We have a customer that has a Mikrotik as their gateway router. They have Comcast as their primary ISP and it is setup fairly standard (static public, quad zero, etc...). They have recently added a secondary internet connection with fiber via Century Link. The Comcast line connects to ether1 and the Century Link connects to ether13. There is a quad zero route for both WAN connections and both are verified. If we fail over to the fiber line, all traffic fails over as it should. Previously, they had a separate router that had a T1 line. The fiber is a bit of an upgrade. Key part here is the T1 connected to a different router than the primary line, while the fiber actually connects to the same router. This is also the corporate location for our largest and most important customer so we really do not want to risk downtime if avoidable.
Question 1
The problem is currently both WAN interfaces are not pingable. So, we can only ping the WAN interface that is active at that moment. I understand why this is happening but am not sure how to fix it. I have read some forums about setting up mangle rules that tag the inbound traffic and send it back out the same default route but I had issues getting it to work and was hoping I could get some help with the configuration. Or is there a better way to do this?
Question 2
Historically, if the Comcast line went down we were able to log into the T1 router and get to the Comcast router and fail over the LAN. Since we are decommissioning the T1 router we are going ton lose this ability. As a scenario example.... If the Comcast internet connection fails a couple hops out then the default route on the gateway Mikrotik will not fail over, even though the internet is actually down.

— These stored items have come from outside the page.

TASK run on N vacancy in the near-interface region of a SiO2/Si3N4 heterostructure, 3.1 Å into the amorphous Si3N4 from interface 1, at a site bonded to 3 Si (remark: one site in one model; not converged with the cell's size; the same calculation in HSE06 missed its lab check) finished: E(-1/-3) − EV, with EV of amorphous Si3N4 = 3.09 eV
TASK run on an N vacancy near the interface of amorphous Al2O3 on amorphous Si3N4, 0.2 Å into the amorphous Si3N4 from interface 2, at a site bonded to 2 Al + 2 Si (remark: one site in one model; a metastable level in HSE06; the same calculation in HSE06 missed its lab check) finished: E(+1/0) − EV, with EV of amorphous Si3N4 = 1.46 eV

[r2SCAN+rVV10] TlBrF4 (space group I4/mcm): net magnetic moment μ = 0.00 μ_B/atom
[r2SCAN+rVV10] Na5C2N7 (space group Cm, no. 8): net magnetic moment μ = 0.00 μ_B/atom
HSE06 + spin-orbit coupling run on titanium tin oxide Ti₃SnO₇ (P2₁/m, No. 11), hole transport finished: Seebeck coefficient at 900 K and a carrier concentration of 1e+18 cm⁻³ = 788 μV K⁻¹, Seebeck coefficient at 900 K and a carrier concentration of 1e+19 cm⁻³ = 590 μV K⁻¹, Seebeck coefficient at 900 K and a carrier concentration of 1e+20 cm⁻³ = 391 μV K⁻¹, Seebeck coefficient at 900 K and a carrier concentration of 1e+21 cm⁻³ = 191 μV K⁻¹
HSE06 + spin-orbit coupling run on MgGaAlTe4 (I-4), holes finished: Seebeck coefficient at 900 K and a carrier concentration of 1e+18 cm⁻³ = 680 μV K⁻¹, Seebeck coefficient at 900 K and a carrier concentration of 1e+19 cm⁻³ = 483 μV K⁻¹, Seebeck coefficient at 900 K and a carrier concentration of 1e+20 cm⁻³ = 289 μV K⁻¹, Seebeck coefficient at 900 K and a carrier concentration of 1e+21 cm⁻³ = 119 μV K⁻¹
HSE06 + spin-orbit coupling run on calcium titanium oxide CaTi₄O₉ (P4/n, No. 85), hole transport finished: Seebeck coefficient at 900 K and a carrier concentration of 1e+18 cm⁻³ = 838 μV K⁻¹, Seebeck coefficient at 900 K and a carrier concentration of 1e+19 cm⁻³ = 639 μV K⁻¹, Seebeck coefficient at 900 K and a carrier concentration of 1e+20 cm⁻³ = 441 μV K⁻¹, Seebeck coefficient at 900 K and a carrier concentration of 1e+21 cm⁻³ = 241 μV K⁻¹
r²SCAN + spin-orbit coupling run on BiAlTeO₆ (P3̄1c, No. 163), hole transport finished: Seebeck coefficient at 900 K and a carrier concentration of 1e+18 cm⁻³ = 682 μV K⁻¹, Seebeck coefficient at 900 K and a carrier concentration of 1e+19 cm⁻³ = 484 μV K⁻¹, Seebeck coefficient at 900 K and a carrier concentration of 1e+20 cm⁻³ = 293 μV K⁻¹, Seebeck coefficient at 900 K and a carrier concentration of 1e+21 cm⁻³ = 138 μV K⁻¹
HSE06 + spin-orbit coupling run on layered double perovskite Cs₄CdSb₂Cl₁₂, conduction-band electrons finished: Seebeck coefficient at 900 K and a carrier concentration of 1e+18 cm⁻³ = -632 μV K⁻¹, Seebeck coefficient at 900 K and a carrier concentration of 1e+19 cm⁻³ = -433 μV K⁻¹, Seebeck coefficient at 900 K and a carrier concentration of 1e+20 cm⁻³ = -237 μV K⁻¹, Seebeck coefficient at 900 K and a carrier concentration of 1e+21 cm⁻³ = -42 μV K⁻¹
HSE06 + spin-orbit coupling run on calcium magnesium selenide Ca₃MgSe₄ (P4/mmm, No. 123), hole transport finished: Seebeck coefficient at 900 K and a carrier concentration of 1e+18 cm⁻³ = 632 μV K⁻¹, Seebeck coefficient at 900 K and a carrier concentration of 1e+19 cm⁻³ = 434 μV K⁻¹, Seebeck coefficient at 900 K and a carrier concentration of 1e+20 cm⁻³ = 242 μV K⁻¹, Seebeck coefficient at 900 K and a carrier concentration of 1e+21 cm⁻³ = 89 μV K⁻¹
r²SCAN + spin-orbit coupling run on barium zirconium titanium oxide Ba₄ZrTi₃O₁₂ (I4mm, No. 107), conduction-band electrons finished: Seebeck coefficient at 900 K and a carrier concentration of 1e+18 cm⁻³ = -697 μV K⁻¹, Seebeck coefficient at 900 K and a carrier concentration of 1e+19 cm⁻³ = -500 μV K⁻¹, Seebeck coefficient at 900 K and a carrier concentration of 1e+20 cm⁻³ = -307 μV K⁻¹, Seebeck coefficient at 900 K and a carrier concentration of 1e+21 cm⁻³ = -148 μV K⁻¹
HSE06 + spin-orbit coupling run on Ag2HgGeSe3S (Cm), electrons finished: Seebeck coefficient at 900 K and a carrier concentration of 1e+18 cm⁻³ = -376 μV K⁻¹, Seebeck coefficient at 900 K and a carrier concentration of 1e+19 cm⁻³ = -201 μV K⁻¹, Seebeck coefficient at 900 K and a carrier concentration of 1e+20 cm⁻³ = -81 μV K⁻¹
HSE06 + spin-orbit coupling run on CaGaSbO₅ (C2/c, No. 15), hole transport finished: Seebeck coefficient at 900 K and a carrier concentration of 1e+18 cm⁻³ = 801 μV K⁻¹, Seebeck coefficient at 900 K and a carrier concentration of 1e+19 cm⁻³ = 603 μV K⁻¹, Seebeck coefficient at 900 K and a carrier concentration of 1e+20 cm⁻³ = 405 μV K⁻¹, Seebeck coefficient at 900 K and a carrier concentration of 1e+21 cm⁻³ = 208 μV K⁻¹
HSE06 + spin-orbit coupling run on gallium selenide GaSe₂ (P1̄, No. 2), conduction-band electrons finished: Seebeck coefficient at 900 K and a carrier concentration of 1e+18 cm⁻³ = -570 μV K⁻¹, Seebeck coefficient at 900 K and a carrier concentration of 1e+19 cm⁻³ = -375 μV K⁻¹, Seebeck coefficient at 900 K and a carrier concentration of 1e+20 cm⁻³ = -202 μV K⁻¹, Seebeck coefficient at 900 K and a carrier concentration of 1e+21 cm⁻³ = -80 μV K⁻¹
r²SCAN + spin-orbit coupling run on magnesium zinc sulfide MgZnS₂ (Pmn2₁, No. 31), hole transport finished: Seebeck coefficient at 900 K and a carrier concentration of 1e+18 cm⁻³ = 763 μV K⁻¹, Seebeck coefficient at 900 K and a carrier concentration of 1e+19 cm⁻³ = 565 μV K⁻¹, Seebeck coefficient at 900 K and a carrier concentration of 1e+20 cm⁻³ = 368 μV K⁻¹, Seebeck coefficient at 900 K and a carrier concentration of 1e+21 cm⁻³ = 184 μV K⁻¹
r²SCAN + spin-orbit coupling run on Sn(SCN)F (Pnma, No. 62), conduction-band electrons finished: Seebeck coefficient at 900 K and a carrier concentration of 1e+18 cm⁻³ = -734 μV K⁻¹, Seebeck coefficient at 900 K and a carrier concentration of 1e+19 cm⁻³ = -536 μV K⁻¹, Seebeck coefficient at 900 K and a carrier concentration of 1e+20 cm⁻³ = -338 μV K⁻¹, Seebeck coefficient at 900 K and a carrier concentration of 1e+21 cm⁻³ = -146 μV K⁻¹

We had a previous customer that had a similar scenario and our old Network Admin setup a script that would ping something public, like 8.8.8.8, and if not available it would fail over to the other default route. The script often had issues with flapping the routes back and forth though and never worked correctly. What is the best way to handle this with Tiks? I guess if we can get the fiber pingable from question 1 it would allow us to get in and change the administrative distance if this occurred but it is not very automated.
I am more concerned with the first question currently but it would be nice to have a nice clean solution for both of these. Thoughts? I can provide configs or whatever is needed.